(Excerpt to read begins)

If Hillary Clinton is elected President, the White House will have been occupied by a Bush or a Clinton for 24 (or 28) years. Does it matter?

By Nicholas D. Kristof

In a presidential campaign that has involved battles over everything from Iraq to driver's licenses, one sweeping topic has gone curiously unexamined: Does it diminish American democracy if we keep the presidency in the same two families that have held it since 1989?

If Senator Hillary Clinton is elected President and serves two terms, then the presidency will have been held by a Bush or a Clinton for 28 years. By that point, about 40 percent of Americans would have lived their entire lives under a President from one of these two families. Wouldn't that make our democracy seem a little, er, Pakistani?

Naturally, views on this are influenced by politics. Clintonians who dismissed George W. Bush as a dynastic puppet see nothing wrong with another Clinton in the Oval Office. But fans of Senator Barack Obama who shiver at the prospect of a Clinton dynasty bask in endorsements of Obama from an even greater dynasty—the Kennedys. (John F. Kennedy was President from 1961–63; two of his brothers—Senator Edward M. Kennedy of Massachusetts and Senator Robert F. Kennedy of New York—made their own runs for the presidency.)

Granted, nobody should be barred from the White House because of family connections. Franklin D. Roosevelt was an excellent President (1933–45), even though he certainly enjoyed a leg up because of his association with his distant cousin, President Teddy Roosevelt (1901–09).

Yet, shouldn't it raise a red flag when family members of former Presidents seek the White House?

We Americans snicker patronizingly as "democratic" India, Sri Lanka, Bangladesh, Pakistan, Singapore, and Argentina hand over power to a wife or child of a former leader. But I can't find any example of even the most rinky-dink "democracy" confining power continuously for seven terms over 28 years to four people from two families. (And that's not counting George H. W. Bush's term as Ronald Reagan's Vice President from 1981–89.)

The counterargument goes like this: As voters, we should always choose the best person for the job. We should evaluate candidates on their own merits and not drag in their families. We punish ourselves if we spurn the best person because of his or her family background.

Washington's Precedent

We have faced this trade-off frequently over the last 215 years and regularly come down on the side of fresh blood. In 1796, George Washington's skill and popular mandate seemed invaluable at a perilous time in our nation's infancy. Yet we overwhelmingly believe that it was good for American democracy that he stepped down after two terms. That precedent remained unbroken until Franklin D. Roosevelt ran for a third term in 1940.

As Thomas Jefferson put it: "In no office can rotation be more expedient" than in the presidency. The sixth President, John Quincy Adams (1825–29), was considered to be intelligent and diligent. But his presidency is diminished by the hint of dynastic succession: His father, John Adams, had served as the second President (1797–1801).

(Excerpt to read ends)

Problem — According to the article on presidential dynasties above, who broke George Washington's two-term precedent, and in what year?

(Extracted material begins)

Ga 11.125 8.039 -7.869
Br 6.957 -1.93 -7.807
Ga 5.566 0.026 -7.811
Se 7.017 1.97 -7.786
Zn 5.539 3.867 -7.751
Br 6.955 5.925 -7.81
Br 12.424 5.95 -7.817
Se 6.863 10.009 -7.848
Se 12.378 10.024 -7.826
Se 9.868 3.924 -5.981
Se 9.798 11.814 -5.999
Se 4.151 7.96 -5.882
Se 9.667 7.955 -5.893
Se 4.172 0.05 -5.85
Se 4.138 3.947 -5.802
Zn 8.182 10.003 -5.812
Zn 13.737 10.01 -5.82
Zn 8.347 2.072 -5.672
Zn 8.503 5.838 -5.709
Zn 11.194 8.052 -4.019
Se 6.931 -1.947 -3.871
Ga 11.08 3.882 -3.917
Se 12.444 5.946 -3.871
Se 6.923 5.958 -3.878
Zn 5.588 8.056 -3.904
Ga 11.01 11.79 -3.944
Zn 5.607 0.111 -3.847
Ga 5.594 3.905 -3.818
Se 7.046 2.041 -3.662
Se 7.015 9.954 -3.702
Se 12.558 9.961 -3.697
Br 4.102 0.087 -1.948
Br 9.645 0.075 -1.938
Se 4.142 3.822 -1.89
Se 9.695 3.812 -1.908
Br 9.626 7.962 -1.939
Se 9.629 11.695 -1.924
Zn 8.288 5.755 -1.836
Ga 11.025 12.203 -0.066
Br 6.921 2.181 0.025
Ga 5.586 4.199 0.015
Se 6.821 6.226 -0.008
Zn 8.402 2.031 2.036
Se 4.171 4.119 1.985
Zn 8.112 6.039 2.01
Zn 8.3 10.066 1.975
Zn 2.87 2.038 2.054
Se 6.92 2.135 3.947
Zn 5.597 4.198 3.983
Se 7.027 6.135 4.152

One interstitial Ga atom (Br8Ga9Se24Zn16, charge +3), loosely relaxed in r2SCAN+rVV10:
57
Lattice="5.5207 4.0864 7.8211 5.5599 -4.0864 -7.8209 5.5022 11.6648 -7.8236" pbc="T T T"
Se 9.868 7.703 -13.797
Ga 10.97 7.842 -11.711
Br 9.637 3.834 -9.729
Se 9.668 7.56 -9.705
Zn 8.332 9.632 -9.722
Zn 13.809 9.81 -9.694
Zn 8.404 1.684 -9.623
Ga 11.055 8.13 -7.862
Br 6.947 -1.978 -7.796
Ga 5.657 0.089 -7.807
Se 6.876 2.105 -7.819
Br 6.932 5.867 -7.779
Br 12.495 5.853 -7.829
Se 6.832 9.947 -7.834
Se 12.425 10.004 -7.761
Ga 5.7 7.901 -7.674
Se 9.874 3.884 -5.978
Zn 8.351 9.92 -5.964
Se 9.816 11.807 -6.04
Se 4.198 0.023 -5.863
Se 4.348 3.847 -5.944
Se 9.711 7.855 -5.863
Zn 8.231 2.059 -5.804
Zn 8.427 5.733 -5.755
Se 4.152 7.867 -5.83
Zn 13.825 9.953 -5.765
Ga 11.143 11.766 -4.092
Zn 11.304 7.992 -4.043
Se 6.969 -1.941 -3.882
Zn 5.603 0.153 -3.884
Ga 5.54 3.792 -3.863
Ga 11.053 3.814 -3.902
Se 6.918 9.882 -3.883
Se 6.954 5.86 -3.842
Se 12.458 5.875 -3.828
Zn 5.519 7.791 -3.796
Se 7.101 2.004 -3.663
Se 12.604 9.936 -3.663
Ga 8.339 9.965 -1.998
Br 4.138 0.007 -1.931
Br 9.738 0.059 -1.892
Se 4.163 3.757 -1.869
Se 9.728 3.775 -1.868
Br 9.693 7.989 -1.888
Se 9.765 11.869 -1.925
Zn 8.233 5.617 -1.775
Br 6.939 2.128 0.02
Ga 5.601 4.169 0.017
Se 6.843 6.193 0.048
Zn 2.878 2.059 1.979
Zn 8.44 2.053 1.979
Se 4.153 4.119 1.967
Zn 8.226 6.112 2.053
Zn 8.523 9.811 2.242
Se 6.944 2.131 3.917
Zn 5.592 4.226 3.922
Se 7.051 6.108 4.163

Se in place of one Br atom (Br7Ga8Se25Zn16, charge -1), relaxed in r2SCAN+rVV10:
56
Lattice="5.5207 4.0864 7.8211 5.5599 -4.0864 -7.8209 5.5022 11.6648 -7.8236" pbc="T T T"
Se 9.822 7.707 -13.774
Ga 11.076 7.695 -11.738
Br 9.661 3.817 -9.781
Se 9.715 7.596 -9.709
Zn 8.366 9.617 -9.676
Zn 13.904 9.611 -9.698
Zn 8.369 1.719 -9.633
Ga 5.811 -0.094 -7.832
Se 6.86 2.071 -7.804
Br 6.935 5.922 -7.773
Br 12.467 5.936 -7.77
Ga 5.621 7.98 -7.817
Ga 11.154 7.997 -7.823
Se 6.871 9.969 -7.808
Se 12.425 9.979 -7.815
Se 4.298 3.922 -5.953
Se 9.839 3.91 -5.958
Se 4.218 0.045 -5.893
Se 4.167 7.911 -5.858
Se 9.708 7.91 -5.861
Se 9.807 11.809 -5.935
Zn 8.245 2.049 -5.82
Zn 8.432 5.818 -5.766
Zn 8.24 9.962 -5.794
Zn 13.765 9.951 -5.782
Se 6.991 -1.971 -3.881
Zn 5.625 0.085 -3.906
Ga 5.526 3.866 -3.895
Ga 11.045 3.861 -3.889
Se 6.938 5.899 -3.855
Se 12.472 5.894 -3.85
Zn 5.611 7.972 -3.881
Zn 11.153 7.969 -3.879
Ga 11.036 11.756 -3.909
Se 7.048 2.025 -3.699
Se 7.013 9.913 -3.7
Se 12.557 9.907 -3.685
Br 9.634 7.934 -1.964
Br 4.152 0.026 -1.949
Br 9.676 0.031 -1.947
Se 4.17 3.791 -1.881
Se 9.724 3.811 -1.88
Se 9.692 11.675 -1.875
Zn 8.401 5.806 -1.849
Se 1.416 2.006 -0.071
Ga 5.602 4.2 0.016
Se 6.879 6.187 -0.013
Br 6.937 2.149 0.054
Zn 2.767 2.04 1.838
Zn 8.465 2.079 2.046
Se 4.171 4.109 1.974
Zn 8.246 6.13 1.997
Zn 8.404 9.913 2.064
Zn 5.613 4.195 3.937
Se 6.951 2.113 3.962
Se 7.036 6.123 4.088

Se in place of one Zn atom (Br8Ga8Se25Zn15, charge +2), relaxed in r2SCAN+rVV10:
56
Lattice="5.5207 4.0864 7.8211 5.5599 -4.0864 -7.8209 5.5022 11.6648 -7.8236" pbc="T T T"
Se 9.862 7.681 -13.797
Ga 11.048 7.629 -11.72
Br 9.667 3.828 -9.766
Zn 8.447 1.751 -9.747
Se 9.696 7.562 -9.702
Zn 8.383 9.59 -9.666
Zn 13.922 9.599 -9.658
Se 6.808 2.17 -7.9
Ga 5.604 8.007 -7.851
Br 6.987 -1.907 -7.796
Ga 5.582 0.045 -7.813
Br 6.916 5.926 -7.805
Ga 11.149 7.981 -7.838
Se 6.871 9.993 -7.833
Se 12.409 9.964 -7.82
Br 12.391 5.86 -7.738
Se 4.293 3.918 -5.974
Se 9.83 3.987 -5.974
Se 9.846 11.743 -5.983
Se 4.174 0.025 -5.862
Se 4.165 7.916 -5.881
Se 9.705 7.918 -5.86
Se 8.256 1.987 -5.818
Zn 8.338 5.931 -5.819
Zn 8.2 9.938 -5.803
Zn 13.759 9.944 -5.803
Zn 5.588 -0.003 -3.878
Ga 5.445 4 -3.911
Se 6.932 5.93 -3.852
Se 12.465 5.911 -3.877
Zn 5.588 8.021 -3.908
Zn 11.133 8.02 -3.894
Ga 11.031 11.723 -3.899
Se 6.965 -1.998 -3.846
Ga 11.125 3.869 -3.843
Se 6.984 2.063 -3.671
Se 7.042 9.9 -3.674
Se 12.58 9.907 -3.688
Br 9.645 0.066 -1.958
Br 4.146 0.052 -1.95
Se 4.165 3.779 -1.864
Se 9.681 3.811 -1.9
Zn 8.379 5.876 -1.855
Br 9.721 7.901 -1.892
Se 9.665 11.65 -1.886
Ga 5.717 4.147 -0.05
Br 6.982 2.085 -0.035
Se 6.869 6.191 0.007
Zn 8.441 1.979 2.037
Se 4.348 3.891 1.978
Zn 8.227 6.153 2.019
Zn 8.41 9.943 2
Zn 2.855 1.904 2.069
Se 6.968 2.075 3.962
Zn 5.688 4.148 4.057
Se 7.055 6.117 4.137

Se in place of one Ga atom (Br8Ga7Se25Zn16, charge +1), loosely relaxed in r2SCAN+rVV10:
56
Lattice="5.5207 4.0864 7.8211 5.5599 -4.0864 -7.8209 5.5022 11.6648 -7.8236" pbc="T T T"
Se 11.005 7.706 -11.757
Br 9.666 3.821 -9.755
Zn 8.399 1.712 -9.667
Zn 8.359 9.598 -9.671
Se 9.578 7.475 -9.551
Zn 13.969 9.618 -9.646
Se 12.381 9.972 -7.857
Br 6.961 -1.963 -7.785
Ga 5.656 0.108 -7.832
Se 6.896 2.108 -7.824
Br 6.92 5.894 -7.773
Br 12.475 5.922 -7.78
Ga 5.625 7.948 -7.823
Ga 11.16 7.959 -7.776
Se 6.861 9.959 -7.806
Se 15.304 11.736 -6.111
Se 4.31 3.91 -5.97
Se 9.854 3.907 -5.967
Se 9.831 11.769 -5.971
Se 4.206 0.029 -5.868
Se 4.167 7.891 -5.87
Zn 8.253 2.067 -5.807
Zn 8.428 5.802 -5.771
Se 9.708 7.896 -5.825
Zn 13.699 9.849 -5.834
Zn 8.26 9.925 -5.833
Se 7.136 -1.8 -3.893
Zn 5.631 0.159 -3.894
Ga 5.518 3.866 -3.908
Ga 11.078 3.857 -3.912
Se 6.941 5.884 -3.859
Zn 5.554 7.889 -3.869
Zn 11.173 7.969 -3.85
Ga 11.056 11.743 -3.917
Se 12.475 5.894 -3.848
Se 7.071 2.055 -3.69
Se 6.998 9.861 -3.696
Se 12.588 9.908 -3.699
Br 4.154 -0.003 -1.952
Br 9.569 7.977 -2.003
Br 9.7 0.062 -1.909
Se 4.175 3.778 -1.878
Se 9.724 3.801 -1.889
Se 9.7 11.665 -1.893
Zn 8.391 5.817 -1.849
Br 6.937 2.128 0.025
Ga 5.646 4.216 -0.024
Se 6.899 6.206 0
Se 4.223 4.148 1.95
Zn 2.978 2.065 1.957
Zn 8.417 2.066 2.003
Zn 8.234 6.155 2.026
Zn 8.402 9.888 2.059
Se 6.965 2.095 3.953
Zn 5.638 4.191 3.952
Se 7.056 6.115 4.141

Ga in place of one Zn atom (Br8Ga9Se24Zn15, charge +1), relaxed in r2SCAN+rVV10:
56
Lattice="5.5207 4.0864 7.8211 5.5599 -4.0864 -7.8209 5.5022 11.6648 -7.8236" pbc="T T T"
Se 9.837 7.697 -13.791
Ga 11.045 7.636 -11.727
Br 9.661 3.815 -9.777
Zn 8.429 1.722 -9.726
Se 9.694 7.571 -9.706
Zn 8.371 9.601 -9.679
Zn 13.91 9.597 -9.661
Br 6.972 -1.951 -7.789
Ga 5.628 0.063 -7.802
Se 6.935 2.081 -7.802
Br 6.922 5.915 -7.797
Br 12.44 5.897 -7.767
Ga 5.612 7.988 -7.835
Ga 11.153 7.977 -7.834
Se 6.872 9.979 -7.825
Se 12.402 9.974 -7.818
Se 4.305 3.91 -5.974
Se 9.806 3.884 -5.951
Se 9.817 11.787 -5.969
Se 4.188 0.028 -5.859
Se 4.166 7.91 -5.871
Se 9.706 7.9 -5.866
Ga 8.284 2.017 -5.809
Zn 8.391 5.854 -5.811
Zn 8.217 9.939 -5.803
Zn 13.758 9.942 -5.804
Zn 5.623 0.045 -3.883
Ga 5.524 3.909 -3.932
Ga 11.088 3.856 -3.872
Se 6.943 5.903 -3.864
Se 12.465 5.888 -3.874
Zn 5.602 7.987 -3.897
Zn 11.14 7.988 -3.888
Ga 11.03 11.737 -3.905
Se 6.959 -1.997 -3.848
Se 7.065 2.015 -3.743
Se 7.029 9.9 -3.691
Se 12.564 9.906 -3.698
Br 4.142 0.044 -1.962
Br 9.653 0.049 -1.947
Se 4.185 3.772 -1.901
Se 9.705 3.804 -1.873
Zn 8.381 5.844 -1.855
Br 9.681 7.904 -1.925
Se 9.675 11.659 -1.883
Br 6.923 2.144 0.04
Ga 5.649 4.209 -0.039
Se 6.876 6.211 0.004
Se 4.179 4.111 1.962
Zn 8.233 6.153 2.019
Zn 8.412 9.92 2.02
Zn 2.861 1.99 2.06
Zn 8.431 2.015 2.054
Se 6.934 2.108 3.96
Zn 5.627 4.18 3.992
Se 7.044 6.11 4.128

(Extracted material ends)

Written solution — Franklin D. Roosevelt broke it in 1940, when he ran for a third term.